Grat maps - please make them Zoom-able, so we acn look at the 5 boroughs and the outlying counties of NYC.
Brian misunderstood the first map he was discussing (% residing in place of birth). He said it was % of people born in the state still living in the state. This is not what the map shows.
It more of a measure of in-migration, not out-migration. So, very few people move to Louisania (hence the low number of people born from outside the state), but it could be that many people from Louisania move elsewhere.
It's sometimes exhausting to realize how many times things must be repeated to get through to the american consciousness...New Orleans was a cosmopolitan town 500 hundred years ago!!! Black folks have been there over 400 hundred years!!! YES, their roots are deep, yes, most were/are poor and had nowhere else to go/family elsewhere. Perhaps you recall that in Viet Nam, one of the most hurtful things our forces did to the Vietnamese people was forceable removal of the population. This meant they had to leave their dead, buried for centuries, behind. Here, one of the most hurtful things 'developers' is "urban renewal" which inevitably and, by definitiion, is the forced removal of longtime residents from neighborhoods where they've lived sometimes for generations.
Please make the maps bigger next time. I can barely read the key.
Does Puerto Rican get counted as foriegn born?
Jess #4 - Most prevalent is used (I surmise) because you could have 40% white, 35% black and 25% latin. In this case, no one group is a majority so I presume this is why they use "most prevalent".
Thank you Chris O.
# 9
People born in Puerto Ricans are US citizens.
#10
Yes, but are they counted as such in the ACS? The dataset lists them with the foreign countries.
For those areas in the middle of the country that had (unexpectedly?) large numbers of foreign born, did anyone compare the locations of universities?
Yes yes, do hit the census bureau site for the PDF's if you really want to see anything on the maps.
I really hope that in future discussions they don't gloss over a key, key point: Hispanic is not a race. Hispanic, unlike, say, Mexican-American, is not an ethnicity either.

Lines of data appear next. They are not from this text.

Sb 10.739 10.734 -15.943
Sb 16.894 13.901 -13.956
Sb 13.89 16.914 -13.952
Sb 10.737 7.622 -13.771
Sb 13.916 10.87 -13.788
Sb 10.854 13.95 -13.753
Sb 7.625 10.754 -13.747
Al 15.403 15.415 -12.362
Al 9.254 9.254 -12.251
Al 12.318 12.331 -12.216
Sb 10.696 4.605 -10.826
Sb 7.69 7.691 -10.785
Sb 4.597 10.701 -10.827
Sb 16.917 10.858 -10.848
Sb 13.895 13.899 -10.767
Sb 10.852 16.939 -10.828
Sb 13.853 7.686 -10.741
Sb 10.785 10.783 -10.727
Sb 7.681 13.865 -10.73
Al 6.172 9.249 -9.256
Al 9.249 6.178 -9.246
Al 12.323 9.23 -9.21
Al 9.228 12.319 -9.215
Al 15.374 12.305 -9.234
Al 12.298 15.373 -9.238
Sb 7.688 4.63 -7.731
Sb 4.661 7.653 -7.736
Sb 10.768 7.698 -7.698
Sb 7.682 10.776 -7.705
Sb 13.86 10.782 -7.694
Sb 10.777 13.858 -7.697
Al 6.125 12.359 -6.258
Al 6.199 0.016 -6.205
Al 12.338 6.136 -6.235
Al 9.227 9.239 -6.177
Al 12.308 12.309 -6.167
Al 9.229 15.428 -6.227
Al 6.158 6.126 -6.144
Al 8.944 3.391 -5.791
Al 3.407 8.903 -5.822
Sb 10.764 10.775 -4.651
Sb 4.613 4.598 -4.62
Sb 7.695 7.691 -4.638
Al 12.346 9.206 -3.196
Al 9.196 12.357 -3.203
Al 6.108 3.108 -3.005
Al 3.125 6.096 -3.019
Al 9.178 6.197 -3.016
Al 6.182 9.162 -3.039
Al 2.857 2.835 -0.18
Al 0.211 0.203 -0.142

A periodic cell (Al27CSb27, charge +1, net moment 1 μB), relaxed in HSE06:
55
Lattice="9.2372 0 -9.2372 0 9.2372 -9.2372 9.2372 9.2372 0" pbc="T T T"
Al 15.422 15.426 -18.412
C 10.794 10.812 -18.036
Sb 13.723 13.743 -17.071
Sb 17.101 17.116 -16.986
Sb 10.706 10.676 -16.006
Sb 16.888 13.892 -13.953
Sb 13.879 16.902 -13.952
Sb 13.916 10.833 -13.781
Sb 10.835 13.922 -13.765
Sb 10.748 7.604 -13.73
Sb 7.621 10.747 -13.723
Al 18.426 12.362 -12.408
Al 15.395 15.407 -12.357
Al 9.245 9.232 -12.239
Al 6.121 12.348 -12.245
Al 12.322 12.318 -12.239
Sb 10.71 4.63 -10.826
Sb 7.672 7.681 -10.763
Sb 4.607 10.721 -10.834
Sb 16.908 10.836 -10.835
Sb 13.884 13.889 -10.766
Sb 10.834 16.929 -10.832
Sb 13.869 7.694 -10.736
Sb 10.783 10.78 -10.728
Sb 7.692 13.878 -10.732
Al 9.244 6.168 -9.236
Al 12.326 9.231 -9.209
Al 6.153 9.253 -9.246
Al 9.229 12.323 -9.215
Al 15.38 12.307 -9.232
Al 12.299 15.384 -9.239
Sb 7.695 4.617 -7.712
Sb 4.632 7.677 -7.716
Sb 10.769 7.697 -7.693
Sb 7.681 10.777 -7.701
Sb 13.859 10.784 -7.684
Sb 10.778 13.862 -7.69
Al 6.202 0.017 -6.186
Al 6.158 6.141 -6.156
Al 12.328 6.114 -6.229
Al 0.002 6.199 -6.199
Al 9.231 9.245 -6.168
Al 6.105 12.344 -6.241
Al 12.309 12.315 -6.153
Al 3.293 8.974 -5.86
Al 9.009 3.277 -5.848
Sb 4.622 4.609 -4.617
Sb 7.7 7.694 -4.636
Sb 10.763 10.783 -4.631
Al 12.347 9.201 -3.181
Al 3.129 6.105 -3.014
Al 9.206 6.186 -3.04
Al 6.185 9.188 -3.049
Al 0.239 0.239 -0.184
Al 2.865 2.866 -0.203

A periodic cell (Al27CSb27, net moment 2 μB), relaxed in HSE06:
55
Lattice="9.2372 0 -9.2372 0 9.2372 -9.2372 9.2372 9.2372 0" pbc="T T T"
Al 12.293 12.309 -18.443
Sb 10.773 10.724 -16.938
Sb 13.913 13.747 -16.948
Sb 16.932 16.881 -16.934
Al 9.269 12.309 -15.418
Al 12.542 15.137 -15.173
Sb 10.769 7.648 -13.861
Sb 13.857 10.718 -13.856
Sb 16.935 13.759 -13.91
C 13.859 15.667 -13.855
Sb 13.775 17.732 -13.937
Sb 7.769 10.82 -13.832
Sb 10.768 13.748 -13.802
Al 15.172 15.161 -12.537
Al 9.181 9.131 -12.316
Al 12.274 12.176 -12.272
Al 6.162 12.311 -12.311
Al 18.434 12.327 -12.293
Al 9.243 15.336 -12.321
Sb 7.549 7.544 -10.925
Sb 10.767 4.606 -10.763
Sb 13.865 7.652 -10.767
Sb 16.94 10.731 -10.773
Sb 7.722 13.812 -10.755
Sb 13.801 13.759 -10.775
Sb 10.78 16.881 -10.777
Sb 10.745 10.622 -10.74
Sb 4.643 10.819 -10.702
Al 6.159 9.131 -9.291
Al 15.422 12.326 -9.279
Al 9.241 6.183 -9.234
Al 12.327 9.136 -9.173
Al 9.241 12.22 -9.234
Al 6.154 15.335 -9.236
Al 12.323 15.335 -9.237
Al 9.237 18.412 -9.238
Sb 13.847 10.836 -7.779
Sb 7.713 4.606 -7.708
Sb 4.614 7.648 -7.704
Sb 7.738 10.623 -7.728
Sb 10.758 13.812 -7.714
Sb 10.933 7.546 -7.542
Al 6.332 0.227 -6.335
Al 6.168 6.123 -6.161
Al 3.078 9.185 -6.158
Al 6.204 12.176 -6.202
Al 12.319 12.31 -6.158
Al 9.234 15.337 -6.152
Al 9.306 9.136 -6.147
Sb 4.622 4.598 -4.616
Sb 7.711 7.651 -4.611
Sb 10.7 10.838 -4.629
Al 3.076 6.123 -3.071
Al 6.163 9.188 -3.077
Al 2.904 0.227 -2.904

A periodic cell (Al27CSb27, charge -1, net moment 1 μB), relaxed in HSE06:
55
Lattice="9.2372 0 -9.2372 0 9.2372 -9.2372 9.2372 9.2372 0" pbc="T T T"
Al 15.394 15.438 -18.387
C 11.244 10.37 -17.393
Sb 13.757 13.744 -16.998
Sb 17.103 17.058 -16.992
Sb 9.737 10.596 -15.802
Al 6.259 9.274 -15.408
Al 15.376 12.324 -15.416
Sb 10.912 7.754 -13.97
Sb 13.785 10.701 -14.019
Sb 16.983 13.843 -13.913
Sb 13.925 16.905 -13.942
Sb 10.768 13.96 -13.782
Sb 7.475 10.879 -13.616
Al 9.293 9.264 -12.46
Al 12.316 12.254 -12.415
Al 15.442 15.364 -12.368
Al 12.4 18.434 -12.386
Al 9.254 3.093 -12.308
Al 12.244 6.135 -12.277
Al 15.395 9.274 -12.32
Sb 7.786 7.689 -10.881
Sb 13.907 13.764 -10.871
Sb 13.868 7.686 -10.786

As far as race goes, remember (numbers may be off a point or two since I last checked) something close to half of Hispanics check "white" on the census forms, and almost all the rest check "other". There's a much larger discussion to be had about what this means for understanding ourselves, but these are facts that ought to be kept near top of mind, especially when you look at the western half of the united states.
Counting and showing Arab-Americans:
Arab-Americans have been here since before the revolution (in great numbers since the end of the 19th century), yet only on the last census, after decades of demands, were we allowed to check off the countries of our origins. There are at least three million Arab-Americans - is that too small a number (and we're spread out across the US) to register (or to get our own color) on the map? We do make up quite a large percentage of the voting population in a handful of swing states as well as some major US cities.
I wonder if there are other groups (South Asians, for example) who don't neatly fit into the existing census categories yet are here in fairly large numbers.